How touching Bruce Springsteen’s ass changed my life
Thought I’d republish this story today on Spaight Talk from a 2009 Posterous blog, in honor of that site shutting down today. (Buh-bye, Posterous…it was real. Sort of.) This could also be titled, How Changing My Outlook On Life Enabled Me To Touch Bruce Springsteen’s Ass. Or, if I wanted to get all new-agey on you, I could call it something about the Power of Possibility. It’s real, man. BELIEVE. Case in point…
AH, TO BE 16.
It all goes back to when I was 16, grounded, and my Dad snuck me out of the house against my Mom’s wishes to go to the Springsteen Born In the U.S.A. show at Alpine Valley. I remember standing on the hill in my *super hot* aqua tube top, white shorts and jean jacket, getting chills up my spine listening to the harmonica wail through the acoustic version of No Surrender. (Or maybe it was just my outfit that was giving me chills; it had nothing on the pink cowboy boots, white Coca-Cola brand jeans and yellow tank top that I wore to the Grateful Dead show, but that’s a different story altogether and one that shall never be told…at least not in its entirety. But I digress.)
ASKING, “WHAT IF…?”
Fast forward from 1984 to 2002, several states of residence, a slightly better wardrobe, including, ironically, a better Gap 1968 jean jacket. I’m in my mid-30s and after being called “the gypsy” by my family for a decade or so, have come back home to the Milwaukee area to “settle down.”

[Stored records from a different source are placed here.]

Surrogate-model predictions

film of Au2O3(110) [Fdd2] on Co3O4(100) [Fd-3m] by estimated r2SCAN+rVV10 -> interface separation energy 2.66 J/m²
film of TaN(100) [Fm-3m] on ThTe(110) [Pm-3m] by estimated r2SCAN+rVV10 -> interface separation energy 1.78 J/m²
film of Cu3Sn(100) [Pmmn] on Zr(0001) [P6_3/mmc] by estimated r2SCAN+rVV10 -> interface separation energy 3.3 J/m²
film of Rh(100) [Fm-3m] on Hf5Ge3(10-11) [P6_3/mcm] by estimated r2SCAN+rVV10 -> interface separation energy 5.14 J/m²
Pm-3m MgAu(100) on C2/c LaNbO4(110) by estimated r2SCAN+rVV10 (remark: this method failed a lab check: work of separation) -> interface separation energy 0.97 J/m²
film of Fe3Si(100) [Fm-3m] on Ni3Sn4(100) [C2/m] by estimated r2SCAN+rVV10 -> interface separation energy 3.81 J/m²
film of Ta2C(0001) [P-3m1] on ScPd3(100) [Pm-3m] by estimated r2SCAN+rVV10 -> interface separation energy 4.95 J/m²
film of Ni2Si(001) [Pnma] on CoGe2(111) [Cmce] by estimated r2SCAN+rVV10 -> interface separation energy 2.78 J/m²
film of NbSb2(10-1) [C2/m] on Hf(10-11) [P6_3/mmc] by estimated r2SCAN+rVV10 -> interface separation energy 2.58 J/m²
P4/nmm HfSiS(001) on Fm-3m NdTe(100) by estimated r2SCAN+rVV10 -> interface separation energy 0.72 J/m²
film of ScBO3(10-11) [R-3c] on ZnSnF6(01-12) [R-3] by estimated r2SCAN+rVV10 -> interface separation energy 0.73 J/m²
film of Tc(0001) [P6_3/mmc] on CdAs2(100) [I4_122] by estimated r2SCAN+rVV10 (remark: this method failed a lab check: work of separation) -> interface separation energy 2.33 J/m²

It is the post-September-11 Rising Tour, and Bruce is coming to Milwaukee. On a whim, I decide to stop by the Bradley Center ticket office and see if I can get two tickets to pay my Dad back for that long-ago magical night. I figure we’re going to end up in the nosebleeds, if I can get tickets at all, and I don’t care. I just want my Dad to know how much I appreciate what he did.
MIRACLES HAPPEN.
So, I’m sitting in the lobby waiting for the ticket office to open, and a guy, turns out his name is Bill, comes walking in with a clipboard.
Bill: “You here for Springsteen?”
Me: “Um, yeah.”
Bill: “YOU’RE NUMBER ONE.”
Me: “Um, thanks, but, huh? I don’t even have tickets. What the hell are you talking about?”
Bill tells me that he is a fellow fan organizing the line of fans into the order they will enter the show. Meaning if I can scrounge up two general admission tickets, my Dad and I will be front row, dead center. So, being resourceful, I do. And, we are. And it’s absolutely MIND BLOWING. The heartbreaking City of Ruins is like prayer, and Bruce breathes new life into every person present. The newspaper comes and does a story about how my Dad, an 80-year-old fan, is the first guy in the show, and due payback has been achieved in glorious fashion.
BELIEVE.
Sometimes, you just have to believe in possibility, even if it is against all odds. Sometimes, good things just happen to good people for putting themselves out there.
What are the odds that I would show up at the last minute like that, and end up front row center? Pretty damn slim. But it happened, and it happened because I took a chance that it might be possible.
OH YEAH…BRUCE’S ASS.
Wait, though. You’re wondering about the ass part, and where that comes in, right?
The Milwaukee epiphany leads me to a Bruce show in Miami, where Bruce does a duet of Because the Night with Bono and where I meet my friend Mike from Boston, who accompanies me to a show in Columbus, Ohio, where we get so close to the stage that I get to hold Bruce’s hand during “Mary’s Place” and, yes, cannot resist the very unlady-like urge to touch his ass, just because it’s right there in front of me.
Life, my friends, is right there in front of you. Are you going to grab it?